* **WORK REQUIRED**
The answer should consist solely of the lines from the first one below through the line containing "Answer: CBM effective mass 0.43 m_e", copied exactly.

......

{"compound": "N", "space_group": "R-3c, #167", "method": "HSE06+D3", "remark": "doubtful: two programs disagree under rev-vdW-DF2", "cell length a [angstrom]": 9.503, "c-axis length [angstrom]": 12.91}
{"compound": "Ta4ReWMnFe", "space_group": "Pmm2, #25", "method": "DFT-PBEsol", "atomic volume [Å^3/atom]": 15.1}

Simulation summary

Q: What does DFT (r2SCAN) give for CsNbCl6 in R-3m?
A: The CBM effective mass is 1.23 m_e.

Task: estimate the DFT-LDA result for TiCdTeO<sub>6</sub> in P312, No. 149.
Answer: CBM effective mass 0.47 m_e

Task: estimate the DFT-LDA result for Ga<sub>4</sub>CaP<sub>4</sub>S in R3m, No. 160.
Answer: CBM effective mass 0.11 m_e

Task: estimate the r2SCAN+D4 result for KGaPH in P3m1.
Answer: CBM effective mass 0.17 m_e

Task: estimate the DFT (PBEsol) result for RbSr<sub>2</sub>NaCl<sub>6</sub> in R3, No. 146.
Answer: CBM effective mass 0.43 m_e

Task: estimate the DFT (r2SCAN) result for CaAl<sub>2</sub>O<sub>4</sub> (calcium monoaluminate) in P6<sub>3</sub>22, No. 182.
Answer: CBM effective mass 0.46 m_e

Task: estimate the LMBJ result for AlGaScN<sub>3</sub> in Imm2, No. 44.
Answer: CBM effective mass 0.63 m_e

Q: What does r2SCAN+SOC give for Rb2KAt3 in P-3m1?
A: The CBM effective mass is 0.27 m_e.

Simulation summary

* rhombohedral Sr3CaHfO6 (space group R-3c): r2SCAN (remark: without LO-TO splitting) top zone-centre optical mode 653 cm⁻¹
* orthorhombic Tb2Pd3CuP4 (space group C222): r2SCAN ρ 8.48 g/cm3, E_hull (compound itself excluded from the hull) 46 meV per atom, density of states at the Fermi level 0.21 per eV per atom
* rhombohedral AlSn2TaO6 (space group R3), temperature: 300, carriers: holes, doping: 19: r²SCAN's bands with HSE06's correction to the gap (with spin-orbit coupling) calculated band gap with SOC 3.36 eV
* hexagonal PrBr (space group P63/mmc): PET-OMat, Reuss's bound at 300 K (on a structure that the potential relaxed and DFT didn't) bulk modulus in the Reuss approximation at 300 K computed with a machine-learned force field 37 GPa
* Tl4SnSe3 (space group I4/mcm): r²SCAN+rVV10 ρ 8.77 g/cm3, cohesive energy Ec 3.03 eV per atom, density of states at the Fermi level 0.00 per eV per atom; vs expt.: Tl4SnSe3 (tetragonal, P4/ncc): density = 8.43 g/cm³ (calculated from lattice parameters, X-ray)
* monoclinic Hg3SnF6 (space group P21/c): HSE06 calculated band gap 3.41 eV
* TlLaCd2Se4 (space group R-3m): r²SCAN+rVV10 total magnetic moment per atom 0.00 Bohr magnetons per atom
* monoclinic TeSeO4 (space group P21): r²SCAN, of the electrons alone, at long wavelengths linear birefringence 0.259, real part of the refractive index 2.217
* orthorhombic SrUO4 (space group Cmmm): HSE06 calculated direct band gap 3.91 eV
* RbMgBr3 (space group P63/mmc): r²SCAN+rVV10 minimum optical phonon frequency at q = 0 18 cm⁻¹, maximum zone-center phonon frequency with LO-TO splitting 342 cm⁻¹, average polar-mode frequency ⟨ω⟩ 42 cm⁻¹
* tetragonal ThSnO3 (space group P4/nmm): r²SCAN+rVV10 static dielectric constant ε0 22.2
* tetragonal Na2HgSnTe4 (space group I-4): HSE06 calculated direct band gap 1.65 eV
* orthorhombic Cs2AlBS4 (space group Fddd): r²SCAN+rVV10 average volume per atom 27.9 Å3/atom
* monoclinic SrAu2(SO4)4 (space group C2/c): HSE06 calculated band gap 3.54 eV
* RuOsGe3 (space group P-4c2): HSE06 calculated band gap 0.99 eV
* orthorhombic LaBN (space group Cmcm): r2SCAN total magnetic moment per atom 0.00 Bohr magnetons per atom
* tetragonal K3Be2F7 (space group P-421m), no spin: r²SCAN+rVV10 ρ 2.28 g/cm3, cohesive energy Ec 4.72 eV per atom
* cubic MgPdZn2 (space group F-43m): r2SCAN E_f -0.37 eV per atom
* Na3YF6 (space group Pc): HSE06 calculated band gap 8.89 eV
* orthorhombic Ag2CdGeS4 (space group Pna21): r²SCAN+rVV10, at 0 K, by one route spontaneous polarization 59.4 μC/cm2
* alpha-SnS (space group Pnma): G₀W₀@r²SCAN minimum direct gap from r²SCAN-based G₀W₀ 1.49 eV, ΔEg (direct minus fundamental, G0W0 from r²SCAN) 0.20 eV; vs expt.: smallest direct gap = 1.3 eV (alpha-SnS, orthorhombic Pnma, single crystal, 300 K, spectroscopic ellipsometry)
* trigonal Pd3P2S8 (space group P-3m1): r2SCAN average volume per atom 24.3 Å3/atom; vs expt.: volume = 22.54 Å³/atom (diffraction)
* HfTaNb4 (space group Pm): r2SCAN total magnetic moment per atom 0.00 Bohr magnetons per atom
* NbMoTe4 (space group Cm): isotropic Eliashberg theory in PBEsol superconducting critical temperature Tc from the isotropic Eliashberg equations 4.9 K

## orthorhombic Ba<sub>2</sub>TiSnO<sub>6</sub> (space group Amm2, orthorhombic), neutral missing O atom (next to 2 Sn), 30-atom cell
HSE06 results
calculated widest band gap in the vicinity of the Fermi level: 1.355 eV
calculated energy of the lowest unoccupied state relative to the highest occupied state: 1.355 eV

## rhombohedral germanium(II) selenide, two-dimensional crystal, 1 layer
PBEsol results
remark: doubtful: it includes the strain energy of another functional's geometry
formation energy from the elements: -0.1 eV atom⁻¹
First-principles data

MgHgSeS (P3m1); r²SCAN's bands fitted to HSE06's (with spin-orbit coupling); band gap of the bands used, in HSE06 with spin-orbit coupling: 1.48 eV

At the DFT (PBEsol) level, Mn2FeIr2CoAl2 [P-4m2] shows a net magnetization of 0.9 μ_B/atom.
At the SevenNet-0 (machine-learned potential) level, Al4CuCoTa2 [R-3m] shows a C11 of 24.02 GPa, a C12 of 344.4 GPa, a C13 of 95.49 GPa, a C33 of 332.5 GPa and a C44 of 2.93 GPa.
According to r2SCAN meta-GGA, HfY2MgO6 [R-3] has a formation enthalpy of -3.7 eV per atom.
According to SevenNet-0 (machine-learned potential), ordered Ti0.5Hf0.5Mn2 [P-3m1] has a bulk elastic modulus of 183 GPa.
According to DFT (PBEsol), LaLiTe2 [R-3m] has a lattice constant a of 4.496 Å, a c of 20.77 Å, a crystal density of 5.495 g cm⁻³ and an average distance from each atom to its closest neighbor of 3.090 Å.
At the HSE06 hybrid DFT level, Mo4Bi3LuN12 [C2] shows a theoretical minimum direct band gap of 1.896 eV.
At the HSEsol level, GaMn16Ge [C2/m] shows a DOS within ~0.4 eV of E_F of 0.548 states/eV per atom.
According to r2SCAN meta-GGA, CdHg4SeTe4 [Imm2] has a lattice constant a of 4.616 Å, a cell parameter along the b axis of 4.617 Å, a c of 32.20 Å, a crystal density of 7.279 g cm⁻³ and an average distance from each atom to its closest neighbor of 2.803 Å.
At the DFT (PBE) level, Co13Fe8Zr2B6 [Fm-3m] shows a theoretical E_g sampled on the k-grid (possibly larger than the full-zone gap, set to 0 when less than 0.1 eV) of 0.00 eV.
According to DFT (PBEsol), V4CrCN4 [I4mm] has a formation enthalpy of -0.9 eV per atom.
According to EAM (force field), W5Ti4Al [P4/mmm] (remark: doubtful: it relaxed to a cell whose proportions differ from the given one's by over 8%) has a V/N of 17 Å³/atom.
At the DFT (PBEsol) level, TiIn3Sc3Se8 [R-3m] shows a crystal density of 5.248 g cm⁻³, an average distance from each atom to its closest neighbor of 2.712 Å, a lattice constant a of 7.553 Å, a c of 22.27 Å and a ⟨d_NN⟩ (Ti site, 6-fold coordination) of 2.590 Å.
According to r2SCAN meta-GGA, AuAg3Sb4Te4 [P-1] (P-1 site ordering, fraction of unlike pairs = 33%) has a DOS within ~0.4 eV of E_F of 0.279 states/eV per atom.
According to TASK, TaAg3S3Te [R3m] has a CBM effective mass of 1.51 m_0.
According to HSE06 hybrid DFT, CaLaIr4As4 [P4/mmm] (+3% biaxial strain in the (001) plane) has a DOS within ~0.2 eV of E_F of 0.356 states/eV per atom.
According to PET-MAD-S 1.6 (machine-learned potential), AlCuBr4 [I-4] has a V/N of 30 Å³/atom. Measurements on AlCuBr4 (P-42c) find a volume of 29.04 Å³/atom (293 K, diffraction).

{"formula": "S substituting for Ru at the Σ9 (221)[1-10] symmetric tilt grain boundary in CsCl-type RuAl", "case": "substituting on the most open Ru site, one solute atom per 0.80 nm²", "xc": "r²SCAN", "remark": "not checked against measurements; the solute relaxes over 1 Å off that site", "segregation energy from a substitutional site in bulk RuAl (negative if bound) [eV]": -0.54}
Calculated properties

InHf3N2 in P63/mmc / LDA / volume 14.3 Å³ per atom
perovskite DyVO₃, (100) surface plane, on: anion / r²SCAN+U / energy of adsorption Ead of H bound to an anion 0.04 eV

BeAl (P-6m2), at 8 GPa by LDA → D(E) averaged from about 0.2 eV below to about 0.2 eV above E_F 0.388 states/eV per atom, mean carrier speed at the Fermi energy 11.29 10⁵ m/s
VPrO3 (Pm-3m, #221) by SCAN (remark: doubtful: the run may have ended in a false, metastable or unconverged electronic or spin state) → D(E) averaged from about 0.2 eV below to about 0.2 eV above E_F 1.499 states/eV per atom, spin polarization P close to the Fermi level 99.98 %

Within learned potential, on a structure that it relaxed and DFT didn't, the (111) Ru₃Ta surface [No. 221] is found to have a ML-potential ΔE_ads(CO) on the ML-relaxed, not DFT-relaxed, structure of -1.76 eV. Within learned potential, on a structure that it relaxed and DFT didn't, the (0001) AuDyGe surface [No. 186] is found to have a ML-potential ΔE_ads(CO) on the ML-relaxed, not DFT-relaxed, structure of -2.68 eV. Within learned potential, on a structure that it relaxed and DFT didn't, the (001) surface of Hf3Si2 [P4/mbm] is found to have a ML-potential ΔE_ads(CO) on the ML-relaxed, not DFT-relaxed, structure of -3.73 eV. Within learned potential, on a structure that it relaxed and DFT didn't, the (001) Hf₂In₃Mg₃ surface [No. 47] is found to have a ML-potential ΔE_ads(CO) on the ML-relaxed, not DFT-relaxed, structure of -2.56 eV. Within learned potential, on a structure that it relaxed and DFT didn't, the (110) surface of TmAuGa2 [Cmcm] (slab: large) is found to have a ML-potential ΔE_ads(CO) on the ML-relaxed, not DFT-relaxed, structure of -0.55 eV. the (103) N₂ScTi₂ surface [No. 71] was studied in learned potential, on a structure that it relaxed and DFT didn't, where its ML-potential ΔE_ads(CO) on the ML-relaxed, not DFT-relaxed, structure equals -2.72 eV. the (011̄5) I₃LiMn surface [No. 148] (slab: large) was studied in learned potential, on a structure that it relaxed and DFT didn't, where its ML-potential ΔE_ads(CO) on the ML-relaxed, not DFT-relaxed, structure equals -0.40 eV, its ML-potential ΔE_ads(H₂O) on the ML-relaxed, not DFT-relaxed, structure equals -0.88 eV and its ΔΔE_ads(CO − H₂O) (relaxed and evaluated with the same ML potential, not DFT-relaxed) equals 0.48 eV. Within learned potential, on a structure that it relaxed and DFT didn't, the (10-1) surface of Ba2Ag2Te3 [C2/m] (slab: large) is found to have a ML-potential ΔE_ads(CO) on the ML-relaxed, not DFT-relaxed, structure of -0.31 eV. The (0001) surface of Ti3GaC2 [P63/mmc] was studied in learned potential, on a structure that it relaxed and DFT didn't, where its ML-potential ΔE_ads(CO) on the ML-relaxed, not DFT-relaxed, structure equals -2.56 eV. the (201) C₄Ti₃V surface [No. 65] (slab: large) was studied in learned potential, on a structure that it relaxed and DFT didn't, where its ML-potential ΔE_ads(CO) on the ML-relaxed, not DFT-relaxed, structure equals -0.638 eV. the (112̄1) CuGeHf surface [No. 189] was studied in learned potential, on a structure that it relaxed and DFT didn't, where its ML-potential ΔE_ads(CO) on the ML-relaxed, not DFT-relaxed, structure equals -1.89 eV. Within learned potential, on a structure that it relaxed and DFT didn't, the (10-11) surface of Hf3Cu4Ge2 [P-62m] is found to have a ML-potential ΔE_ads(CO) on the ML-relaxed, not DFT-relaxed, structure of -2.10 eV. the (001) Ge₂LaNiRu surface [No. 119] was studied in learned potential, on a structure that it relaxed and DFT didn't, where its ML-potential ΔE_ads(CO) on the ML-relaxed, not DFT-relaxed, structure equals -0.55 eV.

......

* **TASK OUTPUT**
{"compound": "N", "space_group": "R-3c, #167", "method": "HSE06+D3", "remark": "doubtful: two programs disagree under rev-vdW-DF2", "cell length a [angstrom]": 9.503, "c-axis length [angstrom]": 12.91}
{"compound": "Ta4ReWMnFe", "space_group": "Pmm2, #25", "method": "DFT-PBEsol", "atomic volume [Å^3/atom]": 15.1}

Simulation summary

Q: What does DFT (r2SCAN) give for CsNbCl6 in R-3m?
A: The CBM effective mass is 1.23 m_e.

Task: estimate the DFT-LDA result for TiCdTeO<sub>6</sub> in P312, No. 149.
Answer: CBM effective mass 0.47 m_e

Task: estimate the DFT-LDA result for Ga<sub>4</sub>CaP<sub>4</sub>S in R3m, No. 160.
Answer: CBM effective mass 0.11 m_e

Task: estimate the r2SCAN+D4 result for KGaPH in P3m1.
Answer: CBM effective mass 0.17 m_e

Task: estimate the DFT (PBEsol) result for RbSr<sub>2</sub>NaCl<sub>6</sub> in R3, No. 146.
Answer: CBM effective mass 0.43 m_e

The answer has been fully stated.